Is this way of thinking applied to spirituality as well? How do interact with the Divine? How does the Divine interact with me? We interact, at least with mainstream religion, as if God is somehow separate from us and we are smaller and insignificant. Starting with the individual, we look to define how the individual exists within a spiritual community, often by gender, then some type of religious text is developed as the word of God, and finally dogma is developed. Dogma then begins to have a personality of its own, it is essentially “brought to life” and rules are set in place to outline and instruct individuals on how to conduct themselves. The rules define us as separate from God and then instruct us on how to communicate with this separate from ourselves, God.

What if we were to start with a top down approach? What if we start by thinking it is not about me, it is about consciousness? What if we can really internalize that that which is outside of us as God is actually inside of us? Really internalize that we are not separate, but truly part of the larger whole and realize that is who we are? We are the entirety of the whole not just an individuation akin to a little toe? If we start from this vantage point that we are what we have always considered to be “above” and that the individual is just a part of, but not distinct from the whole? I am a ring finger, you are a thumb, she is an index finger, he is a pinky finger, but we are on the same hand. If that is the case, then when the hand is hurt, we are all hurt, would we reconsider hitting our thumb with a hammer if we really understood it wasn’t on someone else’s hand, but on our own? When we hate, deprive, reduce, humiliate, overlook, deride someone else, we are really doing it to ourselves too.

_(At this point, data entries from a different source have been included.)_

Estimates from a network trained on simulations for possibly hypothetical materials:

| Compound | Space group | Case | Functional | Result |
|---|---|---|---|---|
| (100)-oriented OAsTe surface | P2₁3 | - | ML-RPBE | hydrogen adsorption energy calculated with the RPBE functional 0.01 eV |
| (321)-oriented Hf₁₀VSb₅ surface | I422 | - | ML-DFT-r2SCAN | r2SCAN-calculated carbon adsorption energy ΔE_C 0.40 eV |
| Pd4Ni4Ta | I4/mmm | (301) surface | ML-RPBE | nitrogen adsorption energy calculated with the RPBE functional -0.19 eV |
| CoNi7Si8 | P-1 | (-111) surface | an ML model of the study of adsorption in HSE06 (starting from r²SCAN's structures) | adsorption energy E_ads of Cl at the HSE06 level -1.49 eV |
| (21-30)-oriented ErMgPb surface | P-62m | - | ML-RPBE | DFT-RPBE CO adsorption energy -1.51 eV |
| ScZn | P4/mmm | (101) surface | ML-RPBE | carbon adsorption energy calculated with the RPBE functional 1.61 eV |
| (11-1)-oriented GePd₂Zr₃ surface | P2₁/c | - | ML-RPBE | sulfur adsorption energy calculated with the RPBE functional -2.98 eV |
| (110)-oriented Ca₅Ga₆O₁₄ surface | Cmc2₁ | - | an ML model of the study of adsorption in HSE06 (starting from r²SCAN+rVV10's structures) | adsorption energy E_ads of H at the HSE06 level 0.45 eV |
| (110)-oriented AgGeO₃ surface | F-43m | - | ML-DFT-r2SCAN | r2SCAN-calculated oxygen adsorption energy ΔE_O 3.20 eV |
| Y3Co3Cu | Cmcm | (041) surface | ML-RPBE | chlorine adsorption energy calculated with the RPBE functional -2.58 eV |
| (01-15)-oriented Mo₆Fe₇ μ phase surface | - | - | ML-RPBE | hydrogen adsorption energy calculated with the RPBE functional -0.73 eV |
| (110)-oriented SrLu₂O₄ surface | Cmcm | - | ML-RPBE | oxygen adsorption energy calculated with the RPBE functional 1.75 eV |
| (110)-oriented Y₅Bi₂Sb₂ surface | Cmce | - | ML-RPBE | DFT-RPBE CH₃ adsorption energy 0.02 eV |
| (001)-oriented ZnRuP surface | P4/nmm | - | an ML model of the study of adsorption in HSE06 (starting from r²SCAN's structures) | adsorption energy E_ads of F at the HSE06 level -0.84 eV |
| (0001)-oriented Mg₃B₄N surface | R-3m | - | ML-RPBE | hydrogen adsorption energy calculated with the RPBE functional -0.58 eV |
| CaGa6Au6 | Immm | (001) surface | ML-RPBE | DFT-RPBE CO adsorption energy -0.26 eV |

MgTi5PbSe10 in #12 by ML-r²SCAN → direction-averaged coefficient of linear thermal expansion (CLTE) at room temperature 15.5 ppm/K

ML WSe2/TiN(100) by ML-r2SCAN+rVV10 with HSE06 band edges (remark: this method failed a lab check) → electron injection barrier 0.20 eV
tetragonal Hf2Si(101)/cubic SrF2(111) interface by ML-r2SCAN+rVV10 with HSE06 band edges (remark: this method failed a lab check) → electron injection barrier 1.84 eV
Mg8Ni3Mn2O13 [Cm] by ML-r2SCAN+U (remark: without LO-TO splitting) → highest optical phonon frequency at Γ 597 cm^-1
Ge6Li13Zn4 [Im-3m], neutral zinc monovacancy, Zn-rich by ML-r2SCAN → formation energy E_f 1.07 eV
glassy Fe76Co15B9 by ML-r2SCAN (remark: a learned potential made the glass; the modulus is about 15% above a fully relaxed glass's) → modulus of elasticity in tension 156 GPa
Ge4Bi4PtSe7S6(100) surface [P213], from the bulk band edges by ML-r2SCAN → valence band maximum below the vacuum level 5.80 eV
La2Sn2Ge2Pt3 [R3m] by ML-r2SCAN → compression modulus 104 GPa
V3Ir on c-BN(001) by ML-r2SCAN → interface energy 3.70 J m⁻²
Al2O3-La2O3-ZrO2-SiO2 glass (molar ratio 25.2:23:38.5:13.3) by ML-r2SCAN (remark: a learned potential made the glass) → εs 17.1
Ge [Fd-3m], Ge migration by the interstitial mechanism, path: the easiest by ML-r2SCAN on a learned potential's paths → migration energy barrier 0.27 eV
amorphous Al64Te18Y18 oxide by ML-r2SCAN (remark: a learned potential made the glass) → estimated electronic gap counting tail states 3.43 eV
C3SiAs [Cmcm], (130) surface by ML-RPBE → E_ads(N) from RPBE 0.26 eV
V6W2Ti [P-6] by ML-r2SCAN → plasma energy ħω_p 3.67 eV
ML α-In2Se3 (octahedral In down)/PdTe2 by ML-r2SCAN+rVV10 → ideal work of separation (unrelaxed) 0.33 J m⁻²
In0.25Al0.6875Ga0.0625As/Al0.25Ga0.75As0.5625Sb0.4375 interface on GaAs(110) by ML-HSE06 + spin-orbit coupling (remark: this method failed a lab check) → Ev(first layer) - Ev(second layer) -0.76 eV
amorphous Al2O3 with a largely disordered ZnZr metal gate by ML-r2SCAN (remark: a learned potential made the glass) → work of separation W_sep without relaxation 3.12 J m⁻²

{"compound": "bilayer of GaCl2", "method": "ML-r²SCAN+rVV10", "remark": "this method failed a lab check", "separation energy per unit area [J m-2]": 0.185}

Values estimated by a neural network for materials that may not exist (not simulated directly):

Within ML-r2SCAN, a (21-3)-oriented surface of Lu<sub>3</sub>NaSi<sub>2</sub>O<sub>9</sub> [P2<sub>1</sub>/c, #14] is found to have a surface energy of 1.2 J/m2.
Within ML-GW (G0W0 from r2SCAN), BaGeP<sub>2</sub>O<sub>8</sub> [R-3, #148] is found to have an estimated bandgap of 8.1 eV.
the junction between La<sub>0.5</sub>Bi<sub>0.5</sub>Lu<sub>0.5</sub>Y<sub>0.5</sub>O<sub>3</sub> and Ba<sub>x</sub>Pb<sub>1−x</sub>SnO<sub>3</sub> (x = 0.5), (001) orientation, at the in-plane lattice constant of KNbO<sub>3</sub> was studied in an ML model of a dielectric-dependent hybrid + spin-orbit coupling (remark: this method failed a lab check), where its E<sub>v</sub>(La<sub>0.5</sub>Bi<sub>0.5</sub>Lu<sub>0.5</sub>Y<sub>0.5</sub>O<sub>3</sub>) - E<sub>v</sub>(Ba<sub>0.5</sub>Pb<sub>0.5</sub>SnO<sub>3</sub>) equals 1.1 eV.
Within ML-RPBE, a (001)-oriented surface of Zn<sub>5</sub>Mg<sub>7</sub>Ba [Imm2, #44] is found to have a DFT (RPBE) adsorption energy for O* of -1.7 eV.
Sr<sub>3</sub>TeS<sub>2</sub> [P-3m1, #164] was studied in ML-HSE06, where its electronic dielectric constant equals 4.7.
USr<sub>2</sub>Tl<sub>2</sub>S<sub>6</sub> [I4<sub>1</sub>/amd, #141] was studied in ML-HSE06 with spin-orbit coupling where it matters, averaged at 300 K, over all directions, where its HSE06 mean hole effective mass m<sub>h</sub>* equals 1.0 m0.
Within ML-r2SCAN+rVV10 with HSE06 band edges, Fd-3m ZrW2(110) on P41212 SiO2(001) (remark: this method failed a lab check) is found to have a Schottky barrier to the conduction band of 2.8 eV.
Within ML-r2SCAN on a learned potential's paths, Cu<sub>i</sub> diffusion in CuTi<sub>3</sub>N [Pm-3m, #221] (path: the easiest) is found to have an activation energy for migration of 0.5 eV.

tetragonal AlNbMn2(112) [I4/mmm, No. 139] was studied in ML-r2SCAN, where its work function φ equals 4.42 eV.

CaInCrS4 [Imma] was studied in ML-HSE06+D3, where its estimated VBM–CBM gap equals 2.49 eV.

A fitted model's guesses for materials that may not exist:

We ran ML-r²SCAN+rVV10 on BL WFeCl5 (remark: this method failed a lab check) and found that its work of separation is 0.21 J/m². We ran ML-r²SCAN+rVV10 on BL TiOBr (remark: this method failed a lab check) and found that its work of separation is 0.23 J/m². When BL TiZrSe4 is calculated with ML-r²SCAN+rVV10 (remark: this method failed a lab check), the work of separation is 0.31 J/m². We ran ML-r²SCAN+rVV10 on BL CrPSe4 (remark: this method failed a lab check) and found that its work of separation is 0.27 J/m². We ran ML-r²SCAN+rVV10 on BL NbCl3 (remark: this method failed a lab check) and found that its work of separation is 0.21 J/m². We ran ML-r²SCAN+rVV10 on bilayer LuPS4 (remark: this method failed a lab check) and found that its work of separation is 0.23 J/m². We ran ML-r²SCAN+rVV10 on bilayer CuI2Cl (remark: this method failed a lab check) and found that its work of separation is 0.26 J/m². When BL Pd2WS4 is calculated with ML-r²SCAN+rVV10 (remark: this method failed a lab check), the work of separation is 0.35 J/m². When BL Ni2SbTe2 is calculated with ML-r²SCAN+rVV10 (remark: this method failed a lab check), the work of separation is 0.42 J/m². When BL CrAgP2Se6 is calculated with ML-r²SCAN+rVV10 (remark: this method failed a lab check), the work of separation is 0.26 J/m². When BL P2Te2Se is calculated with ML-r²SCAN+rVV10 (remark: this method failed a lab check), the work of separation is 0.33 J/m². When BL PdSeS is calculated with ML-r²SCAN+rVV10 (remark: this method failed a lab check), the work of separation is 0.41 J/m². When BL CdInGaSe4 is calculated with ML-r²SCAN+rVV10 (remark: this method failed a lab check), the work of separation is 0.27 J/m². We ran ML-r²SCAN+rVV10 on bilayer PdCl2 (remark: this method failed a lab check) and found that its work of separation is 0.26 J/m². When BL PbS2 is calculated with ML-r²SCAN+rVV10 (remark: this method failed a lab check), the work of separation is 0.32 J/m². When bilayer Nb2PdS6 is calculated with ML-r²SCAN+rVV10 (remark: this method failed a lab check), the work of separation is 0.35 J/m².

A fitted model's guesses for known or invented materials (not calculations):

Q: What does ML-r²SCAN give for the (100) surface of Ag6Ga5Al (C2/m)?
A: The E_vac − E_F is 4.38 eV.

Q: What does ML-r²SCAN give for the Mn24AlIn3IrPd3(001) surface (P-1)?
A: The E_vac − E_F is 4.21 eV.

Q: What does ML-r²SCAN give for the Mn3Ni24Si5(110) surface (Pm-3m)?
A: The E_vac − E_F is 4.49 eV.

Q: What does ML-r²SCAN+rVV10 give for the YbCd2Sb2(10-12) surface (P-3m1)?
A: The E_vac − E_F is 4.07 eV.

half-Heusler YPtSb(110) grown on perovskite LaLuO$_{3}$(001)
functional: ML-r2SCAN+rVV10
remark: this method failed a lab check
W$_{sep}$: 1.67 J m-2

rhombohedral Ba$_{3}$As$_{2}$O$_{8}$(01$\bar{1}$5) grown on tetragonal MgF$_{2}$(100)
functional: ML-r2SCAN+rVV10
remark: this method failed a lab check
W$_{sep}$: 0.88 J m-2

bcc Ta(100) grown on trigonal GaAsO$_{4}$(01$\bar{1}$2)
functional: ML-r2SCAN+rVV10
remark: this method failed a lab check
W$_{sep}$: 3.73 J m-2

P21/c La2SiO5(100) on Pm-3m MgAu(110)
functional: ML-r2SCAN+rVV10
remark: this method failed a lab check
W$_{sep}$: 1.13 J m-2

tetragonal ZrAl$_{3}$(001) grown on half-Heusler VFeSb(100)
functional: ML-r2SCAN+rVV10
remark: this method failed a lab check
W$_{sep}$: 3.12 J m-2

cubic AlP(100) grown on monoclinic Lu$_{2}$SiO$_{5}$(10$\bar{1}$)
functional: ML-r2SCAN+rVV10
remark: this method failed a lab check
W$_{sep}$: 1.49 J m-2

cubic NaBr(110) grown on tetragonal SnO$_{2}$(110)
functional: ML-r2SCAN+rVV10
remark: this method failed a lab check
W$_{sep}$: 0.77 J m-2

Fm-3m PrH2(110) on Pnma Sn2S3(101)
functional: ML-r2SCAN+rVV10
remark: this method failed a lab check
W$_{sep}$: 1.65 J m-2

rhombohedral Pt$_{2}$Te$_{3}$(0001) grown on tetragonal CuInSe$_{2}$(101)
functional: ML-r2SCAN+rVV10
remark: this method failed a lab check
W$_{sep}$: 0.30 J m-2

hexagonal GdInO$_{3}$(11$\bar{2}$0) grown on cubic FeRh(110)
functional: ML-r2SCAN+rVV10
remark: this method failed a lab check
W$_{sep}$: 1.93 J m-2

C49 ZrSi$_{2}$(021) grown on trigonal SrMg$_{2}$N$_{2}$(0001)
functional: ML-r2SCAN+rVV10
remark: this method failed a lab check
W$_{sep}$: 1.29 J m-2

monoclinic Nb$_{2}$Se(100) grown on rhombohedral InSe(0001)
functional: ML-r2SCAN+rVV10
remark: this method failed a lab check
W$_{sep}$: 0.62 J m-2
AlNO2Zn2 (Cmc21, #36), at 300 kelvin by ML-DFT-r2SCAN -> c-axis phonon thermal conductivity k_ph 30.8 W/m-K
FO6RuSb (P-31c, #163), at 300 kelvin by ML-r2SCAN+U -> c-axis phonon thermal conductivity k_ph 4.0 W/m-K
F16La3YZn2 (P-6m2, #187), at 300 kelvin by ML-DFT-r2SCAN -> c-axis phonon thermal conductivity k_ph 1.54 W/m-K
Ag2MnSe2SiTe2 (Fmm2, #42), at 300 kelvin by ML-r2SCAN+rVV10 -> c-axis phonon thermal conductivity k_ph 0.40 W/m-K
BLa3N2O3 (Pnma, #62), at 300 kelvin by ML-DFT-r2SCAN -> c-axis phonon thermal conductivity k_ph 2.47 W/m-K
HfMoO4 (C2/m), at 300 K by ML-r2SCAN+U -> c-axis phonon thermal conductivity k_ph 29.3 W/m-K
Bi2GdLuO2S4 (P4/nmm, #129), at 300 kelvin by ML-r2SCAN+rVV10 -> c-axis phonon thermal conductivity k_ph 0.84 W/m-K
LiDySiO4 (Pnma), at 300 K by ML-DFT-r2SCAN -> c-axis phonon thermal conductivity k_ph 2.52 W/m-K
BaCa2Se4Sn (P2/m, #10), at 300 kelvin by ML-r2SCAN+rVV10 -> c-axis phonon thermal conductivity k_ph 1.32 W/m-K
KLiO (Pnma, #62), at 300 kelvin by ML-DFT-r2SCAN -> c-axis phonon thermal conductivity k_ph 1.63 W/m-K
Mg4BiAsO (I4mm), at 300 K by ML-r2SCAN+rVV10 -> c-axis phonon thermal conductivity k_ph 2.53 W/m-K
O6Ti2V (P42/mnm, #136), at 300 kelvin by ML-r2SCAN+U -> c-axis phonon thermal conductivity k_ph 5.2 W/m-K
BaCaS2 (Pmmn, #59), at 300 kelvin by ML-r2SCAN+rVV10 -> c-axis phonon thermal conductivity k_ph 4.1 W/m-K
PbCa2GeSe4 (P-1), at 300 K by ML-r2SCAN+rVV10 -> c-axis phonon thermal conductivity k_ph 1.06 W/m-K
Cr2MnO6Ti (P2/m, #10), at 300 kelvin by ML-r2SCAN+U -> c-axis phonon thermal conductivity k_ph 11.8 W/m-K
CdH4K2 (I4/mmm, #139), at 300 kelvin by ML-DFT-r2SCAN -> c-axis phonon thermal conductivity k_ph 2.42 W/m-K
Cu4H10Sr (Pnma, #62), at 300 kelvin by ML-DFT-r2SCAN -> c-axis phonon thermal conductivity k_ph 2.12 W/m-K
IrO12Ti3Zn4 (Cmc21, #36), at 300 kelvin by ML-r2SCAN+U -> c-axis phonon thermal conductivity k_ph 3.48 W/m-K
Na2Se2O7 (C2221), at 300 K by ML-DFT-r2SCAN -> c-axis phonon thermal conductivity k_ph 0.75 W/m-K
B3LaNO12P3 (P21/c, #14), at 300 kelvin by ML-DFT-r2SCAN -> c-axis phonon thermal conductivity k_ph 4.1 W/m-K
S3SrV (Cc, #9), at 300 kelvin by ML-DFT-r2SCAN -> c-axis phonon thermal conductivity k_ph 1.26 W/m-K
Al2BaO24P6Sb2 (P21/c, #14), at 300 kelvin by ML-r2SCAN+U -> c-axis phonon thermal conductivity k_ph 2.22 W/m-K
GeSb2 (Pbam, #55), at 300 kelvin by ML-r2SCAN+rVV10 -> c-axis phonon thermal conductivity k_ph 7.5 W/m-K
Hg8Mn3O11 (R-3m, #166), at 300 kelvin by ML-r2SCAN+U -> c-axis phonon thermal conductivity k_ph 1.72 W/m-K
AsLiMg (Pnma, #62), at 300 kelvin by ML-DFT-r2SCAN -> c-axis phonon thermal conductivity k_ph 4.2 W/m-K
CdHgP2 (P-4m2, #115), at 300 kelvin by ML-r2SCAN+rVV10 -> c-axis phonon thermal conductivity k_ph 1.01 W/m-K
Rb2S2 (P-62m, #189), at 300 kelvin by ML-r2SCAN+rVV10 -> c-axis phonon thermal conductivity k_ph 1.14 W/m-K
BaSrTi2O6 (P63/mmc), at 300 K by ML-r2SCAN+U -> c-axis phonon thermal conductivity k_ph 2.63 W/m-K
AuMnO3 (P21/m, #11), at 300 kelvin by ML-r2SCAN+U -> c-axis phonon thermal conductivity k_ph 17.1 W/m-K
CdGeN2 (Pna21), at 300 K by ML-DFT-r2SCAN -> c-axis phonon thermal conductivity k_ph 25.6 W/m-K
Nb7O31Sm7Y2 (Cm, #8), at 300 kelvin by ML-DFT-r2SCAN -> c-axis phonon thermal conductivity k_ph 2.53 W/m-K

And taken a step further, God becomes not an entity to be prayed to as if he is a stern authority figure. We realize when we use the is approach, we are actually begging ourselves for intervention. We may now be able to fully understand that the kingdom of God is not only inside of us, but a part of our very being. And in that context, everything is possible because we are not asking and denying permission, favors, blessing or anything. We can grant it to ourselves by actual quantum leap from potential to physical.